* _Task instructions_
According to the passage on Obama's climate plan, what average price per kilowatt-hour did German households pay in 2012?

* _Excerpted passage_
※ ※ ※

Let’s take a look at four aspects of the Obama five-year plan: rationing carbon, boosting renewable energy and energy efficiency, subsidizing climate resilience, and negotiating international limits on emissions…
It’s worth taking the time to click on the link to Bailey’s piece and doing just that. It does not make pretty reading, and is yet another reminder that Obama is a president whose ideas on the economy seem mainly stuck in the command-and-control conventional wisdom of four, five or more decades ago.
The president also needs to get out a bit more.
In his Georgetown speech, President Obama declared, “Countries like China and Germany are going all out in the race for clean energy.” The president did not note that German electricity prices have soared as the country subsidized the installation of solar and wind power. German households in 2012 paid an average of 35 cents per kilowatt-hour, compared the U.S. average of 12 cents per kilowatt-hour. If Americans were paying for power at German rates, our households’ monthly power bills (at 940 kilowatt-hours) would average $330 instead of $110, or an additional $2,640 per year for household electricity. The president also neglected to mention that China’s much-lauded and much-subsidized solar panel industry is going through a bit of a financial rough patch.
Or he could have taken a closer look at Britain, the poster-child for climate change fundamentalism, where energy bills have soared and continuous supply may not be able to be taken for granted for much longer.
Even the Economist, back on the fundamentalist reservation (“current environmental policies will not keep the rise in global temperatures to below 2°C—the maximum that most climate scientists think safe”) again after a brief, um, pause in which it permitted some sensible moments of reflection to creep onto its pages, describes Obama’s proposed approach as being somewhat akin to Soviet central planning, while excusing the President on the grounds that the wicked Congress had given the poor fellow no choice (democracy is so retrograde).
That’s being too kind. The Economist would prefer Obama to bring in a carbon tax. If such a tax was revenue-neutral, I can see some sort of argument for its introduction, largely on the grounds of my general preference for indirect over direct taxation, but the fact that that option is not possible for now is no justification for Obama to launch a program that is likely to have little overall impact on the global climate (even if we accept fundamentalist math) but will almost certainly hit America’s economy hard. Something is not always better than nothing. And quite often it’s a good bit worse.

※ ※ ※

* _Information provided_
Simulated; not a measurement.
{"formula": "TiSi2", "space_group": "Cmcm", "property": "dilute substitutional solute", "of": {"solute": "Cr"}, "method": {"name": "r²SCAN supercell, relaxed in a fixed cell and corrected for its strain", "program": "dft", "known_error": "In pure non-magnetic metals, plain r²SCAN missed 22 measured heats of solution by 0.13 eV on average and up to 0.5, 32 changes of volume by 0.6 Å³ and up to 3.8, with transition metals' the worst, and 18 bindings with a vacancy by 0.07 eV and up to 0.2, and all three heats at saturation were 0.3 to 0.7 eV too high; no compound was checked."}, "notes": ["One atom of Cr took the place of one of Ti or Si in a supercell of 54 atoms that repeats every 9.3 Å, and the atoms were relaxed in the fixed cell. Each of three unlike sites was calculated.", "No site between the atoms was calculated. Each relaxation kept its starting symmetry, so a lower form with less would have been missed. Zero-point motion and the entropy of vibrations are left out.", "An element's sites are numbered in the order in which the structure lists them."], "structure": {"cell": {"a": 3.526, "b": 13.509, "c": 3.567}, "sites": [["Ti", "4c", 0, 0.1032, 0.25], ["Si", "4c", 0, 0.4417, 0.25], ["Si", "4c", 0, 0.7503, 0.25]], "relaxed_in": "r²SCAN", "starting_structure": "a calculated one from the Materials Project"}, "values": {"replaces": "Ti", "heat_of_solution_from_its_element_eV": 0.47, "chemical_potential_of_the_replaced_atom_for_that_heat_from_its_element_eV": -1.64, "heat_of_solution_at_saturation_eV": 1.27, "change_of_volume_Å3_per_solute_atom": -2.5, "solute_moment_μB": 2.2}, "ground_state": {"method": "r²SCAN", "program": "dft", "energy_above_hull_meV_per_atom": 0, "magnetic_order": "none"}, "notes_on_the_results": {"notes": ["Its heat of solution on Ti is 0.47 eV, counted from antiferromagnetic bcc Cr (space group Im-3m). That is for the growth of the host that favours the solute most, with a chemical potential, counted from the element at 0 K, of −1.64 eV for Ti, in equilibrium with elemental Si. It would be 0.92 eV on Si2 and 1.02 eV on Si1, in the growth that favours each. At saturation the heat on Ti is 1.27 eV, with chemical potentials, counted from the elements at 0 K, of −0.70 eV for Cr and −1.54 eV for Ti, in equilibrium with solid CrSi₂ from the Materials Project. The higher that is, the less dissolves. r²SCAN puts the magnetic metal Cr too low in energy beside many of its compounds, so a heat that is counted from it may be some tenths of an eV too high, above all where the solute loses its moment.", "Relaxing moves the nearest atoms: 10 Si by 0.03 Å inwards on average. By the cell's stress and the host's bulk modulus, each atom of Cr would shrink the crystal by 2.5 Å³, or 18% of a mean atom's volume. The Cr has a moment of 2.20 μB. A real solute's may fluctuate or be screened, which this calculation can't show, and its size and heat depend on it."]}, "run_times": {"this_property": ["Choice of a supercell: 3 s on 16 vCPUs (AMD EPYC).", "r²SCAN single point, 9 runs: from 13 s (6 atoms, 1,800 k-points) to 3.8 min (54 atoms, 200 k-points, spin-polarised) on 16 vCPUs, summing to 14 min.", "r²SCAN relaxation in a fixed cell, 9 runs (54 atoms, 3×3×3 k-mesh): from 24 s (4 steps) to 87 s (spin-polarised, 4 steps) on 16 vCPUs, summing to 7.5 min.", "Together these used 5.8 vCPU-hours.", "Its runs, timed or not, include those on the perfect crystal, but not any shared ones behind its elements' energies and its competing phases."]}}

※ ※ ※

* _Output of the exercise_
35 cents per kilowatt-hour.